Fully mindful of their history of over-eagerness for 3G, which led to massive spectrum bills and huge write downs, the European cellcos are more cautious about LTE, and most will not deploy on any major scale until 2013 or later.
However, the trials are mounting up, and regulators are responding by bringing spectrum to market, with Germany and Belgium next to move.
The Belgian government will hold an auction for a fourth 3G license and five 2.6GHz blocks in September, according to local newspaper De Standaard. The UMTS license failed to find a buyer in a 2001 sale. It can be sold as a single 15MHz block, for at least €80 million, or in 5MHz chunks with a reserve price of €40 million each.
In 2001, the current operators, Belgacom, Mobistar and KPN, paid €150 million for their licenses. They may, like their French counterparts, be agitating for a refund, should new entrants gain 3G spectrum at significantly lower prices.
Among the interested parties are cablecos Telenet and Voo, again mirroring the French pattern, where a recently awarded fourth 3G license went to broadband player Iliad/Free.
Cable operators are not just looking for 3G footholds, to add wireless services and a 'quad play' to their current offerings, but are interested in LTE too.
This could provide them with in-fill for black spots in their cable coverage as well as wireless and metrozone options - a pattern already seen in the US with three cable firms' investment in Wimax-based Clearwire, Cox' plans for 3G and 4G build-out, and Cablevision's Wi-Fi services.
In Belgium, Telenet has actually pre-empted the cellcos in kicking off the country's first LTE trial, in the city of Mechelen. CEO Duco Sickinghe said in a statement: “If you're a serious company, like us, you need to go for LTE. We really believe that if LTE works, it is the best way forward.”
Telenet currently offers mobile services via an MVNO with Mobistar, but is still assessing the LTE technology and also the value it would put on the 2.6GHz spectrum.
This auction will take place immediately after the 3G sale, and will offer five 2 x 15MHz licenses for LTE, with an expected minimum price of €15 million each. There will also be an auction for a 50MHz block of unpaired spectrum, with an expected reserve of €25 million, which could be acquired by a Wimax carrier.

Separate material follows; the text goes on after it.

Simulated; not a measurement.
{"formula": "Sr4GaGe3", "space_group": "Pmm2", "property": "optical response and colour of a metal", "method": {"name": "r²SCAN", "program": "dft", "known_error": "In our tests on 21 metals, its reflectance near 633 nm missed the measured one by 4 percentage points in the median, but by 19 to 28 in copper, TiN and AuAl₂, and in an earlier test by 38 in VN."}, "notes": ["The spectrum is that of independent particles, without local fields or spin–orbit coupling. The free electrons' damping isn't calculated, but taken as 0.1 eV. The transitions between bands are smeared by 0.1 eV, and their lifetimes, which would smooth peaks and dips, are left out.", "A reflectance is a flat surface's at normal incidence, and the colour is that of its mirror reflection in daylight. They and ε are means over polarisations. The film is free-standing and has that mean ε, and the sunlight is AM1.5G. The sphere is far smaller than the wavelength, and a value for a range is a mean over photon energy.", "The lowest plasmon is taken as the first energy at which ε₁ rises through zero with an ε₂ under 2, or under 5 if that zero is sharp. The strongest peak of energy loss can lie far higher. Over 8 eV ε₁ often grazes zero, so the plasmon can be many eV wide, and another zero could have counted. Its energy hasn't been tested against measurement."], "structure": {"cell": {"a": 4.242, "b": 4.796, "c": 11.537}, "sites": [["Sr", "1a", 0, 0, 0], ["Sr", "1b", 0, 0.5, 0.4952], ["Sr", "1c", 0.5, 0, 0.2712], ["Sr", "1d", 0.5, 0.5, 0.7727], ["Ga", "1a", 0, 0, 0.7001], ["Ge", "1b", 0, 0.5, 0.2037], ["Ge", "1c", 0.5, 0, 0.5648], ["Ge", "1d", 0.5, 0.5, 0.0668]], "relaxed_in": "r²SCAN", "starting_structure": "a calculated one from the Alexandria database"}, "values": {"unscreened_plasma_energy_of_free_electrons_eV": 2.23, "least_unscreened_plasma_energy_over_polarisations_eV": 0.51, "polarisation_of_plasmon_and_onset": "along b", "lowest_plasmon_eV": 11.86, "interband_onset_eV": null, "reflectance_percent": {"450 nm": 45, "550 nm": 42, "633 nm": 38, "650 nm": 37}, "permittivity_at_633_nm": {"ε1": 11, "ε2": 12}, "interband_ε2": {"0.5 eV": 8.6, "0.75 eV": 7.6, "1 eV": 8.8, "1.25 eV": 8.2, "1.5 eV": 8.2, "2 eV": 11, "3 eV": 11, "5 eV": 5.5}, "colour_CIELAB": {"L*": 71, "a*": -4, "b*": -3, "C*": 5}, "sunlight_absorbed_by_an_opaque_piece_percent": 60, "daylight_through_a_10_nm_film_percent": 30, "width_of_hyperbolic_range_eV": 0.37, "absorption_of_a_small_sphere_in_water_um2_per_um3": {"400 to 700 nm": 12, "700 to 1350 nm": 5.9}, "mean_interband_ε2_from_800_to_2500_nm": 7.9}, "ground_state": {"method": "r²SCAN", "program": "dft", "energy_above_hull_meV_per_atom": 9, "magnetic_order": "none"}, "notes_on_the_results": {"notes": ["The free electrons' plasma energy is 2.23 eV (2.4 along a, 3.0 along b and 0.5 along c). The plasmon is given for light polarised along b, where the crystal conducts best. That polarisation's ε₁ first rises through zero at 1.05 eV, but with an ε₂ of 4.1 that is too damped to count as a plasmon. With such a loss a zero counts only if its width is under a fifth of its energy, and this one's width is 0.37 eV. The lowest zero that is sharp, or has little loss, is the plasmon at 11.86 eV.", "Up to 8 eV, the mean ε₂ of the transitions between bands has a local peak of 16 at 2.4 eV. For light polarised along b, the ε₂ of the transitions between bands is already over 1 at 0.3 eV, the lowest energy that is looked at, so no onset is given. A clear window, in which it stays under 1 just above the plasmon, is looked for only where the plasmon lies under 5 eV.", "At 633 nm, by axis, ε is 11 + 23i along a, 6.3 + 4.2i along b and 14 + 7.7i along c. Depending on the polarisation, it reflects 51% along a, 24% along b and 38% along c, a contrast of 27 points.", "Between 0.5 and 5 eV, a small sphere of it in water absorbs with its most prominent peak at 0.97 eV, where its cross-section for each volume is 8.2 μm² per μm³ and ε is −2.0 + 4.7i for the polarisation that absorbs most. By 5 eV that cross-section has risen further, to 87. The sphere's plasmon needs ε₁ near −3.5 and a small ε₂.", "From 0.3 eV, the lowest energy that is looked at, to 0.67 eV the crystal is hyperbolic: ε₁ is negative for one polarisation and positive for another, and in both larger in size than ε₂. The loss matters least at 0.56 eV, where ε is 2.4 + 8.4i along a, −21 + 12i along b and 17 + 7.9i along c. Its upper end is set by the negative ε₁, and just beyond it ε is −9.1 + 9.3i along b."]}, "run_times": {"this_property": ["r²SCAN single point with independent-particle optics (8 atoms, 252 k-points, 126-point k-mesh for the optics, 132 bands, k·p interpolation between the k-points): 1.8 min on 4 vCPUs (AMD EPYC)."]}}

Over in Germany, regulator Bundesnetzagentur has ruled that the four existing mobile carriers - Deutsche Telekom, Vodafone, KPN's E-Plus, and Telefonica O2 - will all bid in upcoming auctions, but there will be no new entrant bidders.

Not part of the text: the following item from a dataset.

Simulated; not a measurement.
{"formula": "Cs2ZrF6", "space_group": "P-3m1", "property": "point defect", "of": {"defect": "interstitial Zr"}, "method": {"name": "r²SCAN supercell at one k-point, searched from several starting structures in PBEsol, corrected for its size, and set against HSE06's band edges", "program": "VASP 6.6.1, with our DFT code for the band edges and the permittivity, and pydefect 0.10.1 for the correction"}, "notes": ["Charges from +4 to −2 were calculated, in a supercell of 54 atoms whose images lie 10.0 Å apart. There, at one mean-value k-point, away from Γ, VASP relaxed 20 defect structures with PBEsol, and then, with r²SCAN, the best at each charge that the defect held. A relaxation stops, often at its first step in the second functional, once it is predicted to gain under 4 meV more in the first or 8 meV in the second, and that gain is counted. One that runs out of steps may have up to 50 meV left. The size correction (after Kumagai and Oba) uses a static permittivity of 7.5 to 7.6 by axis.", "Each charge's spin was chosen at a k-point that splits degenerate levels, and in PBEsol unless another came close there, so a higher one may be the true one. Only its likeliest places were calculated, so a lower one may have been missed. Only the nearest neighbours are listed, so longer bonds may be left out.", "The remaining notes are on the crystal's structure and ground state.", "The gap of a halide in r²SCAN is typically 25 to 35% too narrow, by our tests."], "caution": "Some of these results are doubtful; see the notes after them.", "values": {"stable_charges": null, "transition_levels": null, "formation_energy_with_fermi_level_at_valence_band_top_eV": null, "formation_energy_with_fermi_level_in_mid_gap_eV": null}, "structure": {"cell": {"a": 6.4, "c": 4.977}, "sites": [["Cs", "2d", "1/3", "2/3", 0.3023], ["Zr", "1a", 0, 0, 0], ["F", "6i", 0.1521, 0.8479, 0.7771]], "relaxed_in": "r²SCAN", "starting_structure": "a measured one from the Crystallography Open Database"}, "ground_state": {"method": "r²SCAN", "program": "our DFT code", "energy_above_hull_meV_per_atom": 0, "magnetic_order": "none"}, "notes_on_the_results": {"notes": ["The band edges are HSE06's, by our DFT code, 9.2 eV apart. Aligned by the mean electrostatic potential, HSE06's valence-band top lies 1.06 eV below r²SCAN's, and its conduction-band bottom 0.48 eV above r²SCAN's, whose gap is 7.68 eV with the supercell's settings. Unless it is said below, a deep level stays put while those edges move, so its depth changes by that edge's shift.", "The defect's levels aren't settled, since at a charge of +4 and +3 the whole cell rearranged.", "The study goes on without counting those runs of the defect, so none of the numbers below is settled. As the Fermi level rises through the gap, the defect's charge goes from +4 to +2, then +1, then 0, then −1. (+4/+2) lies 5.22 eV above the valence-band top and 4.00 eV below the conduction-band bottom. It takes more than one electron at once (negative U), and there the charge +3 lies 0.59 eV higher. (+2/+1) lies 6.29 eV above the valence-band top and 2.93 eV below the conduction-band bottom. (+1/0) lies 7.54 eV above the valence-band top and 1.67 eV below the conduction-band bottom. (0/−1) lies 7.72 eV above the valence-band top and 1.49 eV below the conduction-band bottom.", "At a charge of +4, it has 7 F at 1.99 to 2.24 Å, and 2 F atoms have moved 1.4 to 1.5 Å towards it. At a charge of +2, with two unpaired electrons and 91% of the atoms' spin on one Zr, it has 4 F at 2.18 Å. At a charge of +1, with three unpaired electrons and 73% of the atoms' spin on one Zr, it has 4 F at 2.23 to 2.27 Å. At a charge of 0, it has 4 F at 2.24 Å. At a charge of −1, with one unpaired electron and 67% of the atoms' spin on one Zr, it has 4 F at 2.14 to 2.42 Å, and one Cs atom has moved 1.0 Å away from it.", "Formation energy, not settled: −0.02 eV with the Fermi level in mid-gap (−18.45 eV at the valence-band top and 4.33 eV at the conduction-band bottom), under the conditions of growth that favour the defect most, with a chemical potential, counted from the element at 0 K, of 0.00 eV for Zr, in equilibrium with elemental Zr. Under the conditions that favour it least, it costs 17.46 eV more. Where the energy is below zero, the defect would form until it had moved the Fermi level.", "At a charge of +1 the defect can capture a hole from the valence-band top, which frees 6.29 eV. Its luminescence isn't settled, since its levels aren't, so these numbers are only for information. The atoms then move, by 6.0 amu^½ Å in mass-weighted distance, and give 1.56 eV to phonons, so the emission peaks at 4.73 eV. Of that relaxation, 0.37 eV is the correction for the cell's size, mostly for the ions' polarisation beyond it. The motion and its forces are only those within the cell. By the forces that set off that motion, the phonons' mean energy is 34 meV, and so the Huang–Rhys factor is 46. That makes the band 0.54 eV wide at half its height in the cold, and 0.71 eV at 300 K. The two states' parabolas cross 3.6 eV up, which is the classical barrier to capture without light. Any error in HSE06's gap passes into these energies.", "At a charge of +4 and +3 at least one starting structure didn't settle, or rearranged the whole cell, and is left out. Where Zr has a partly filled d or f shell, its levels are less sure, since r²SCAN misplaces such a shell.", "These further numbers aren't settled. States at a charge of +4 and +3 aren't counted, since the whole cell rearranged. If they are counted, then by r²SCAN's own states, at +4, +3, +2, +1, 0, −1 and −2, (+4/+1) lies 2.72 eV below the conduction-band bottom, and the uncounted state at a charge of +3 misses being stable by 0.49 eV. The formation energy in mid-gap is then −2.78 eV, under the conditions of growth that favour the defect most.", "The remaining notes are on the crystal's structure and ground state.", "Learned potentials relaxed some other structures of this formula and put them higher, and DFT didn't calculate them, so one may still be lower."], "on_the_method": {"known_error": "This sort of defect wasn't checked systematically, but donors' levels deeper than 0.1 eV were 0.4 eV from measured ones on average, and anion vacancies' 0.6 eV; formation energies were 0.5 eV off for Schottky and Frenkel pairs, nearly all in halides, and a like calculation of neutral oxygen vacancies was 0.8 eV off."}}, "run_times": {"this_property": ["Our DFT code, r²SCAN single point (9 atoms, 60 k-points): 10 s on 4 vCPUs (Intel Xeon).", "Our DFT code, HSE06 single point with band energies (9 atoms, 36 k-points, bands at 2 k-points): 24 s on 16 vCPUs (Intel Xeon).", "Our DFT code, r²SCAN single point with band energies (9 atoms, 150 k-points, bands at 4 k-points): 12 s on 4 vCPUs (Intel Xeon).", "Our DFT code, r²SCAN DFPT Γ-point phonons, permittivity and Born charges with their ground state (9 atoms, 60 k-points, further k-points of its own for the field's response): 15 s on 16 vCPUs (AMD EPYC).", "pydefect, finite-size charge corrections, 29 runs: 1 to 3 s each on 4 vCPUs, summing to 61 s.", "Its runs, timed or not, include those on the perfect crystal, and any on an element, but not those behind its hull of competing phases."]}}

The most important licenses to be sold this year will be in 800MHz digital dividend spectrum, where several German firms have already tested LTE, particularly for rural broadband coverage.
The auction will start on April 12 and will cover four bands that are being vacated by broadcasters or the military.
Bundesnetzagentur said one interested new entrant had expressed initial interest but has since withdrawn from the process, while another failed to fulfil the conditions to participate in the auction.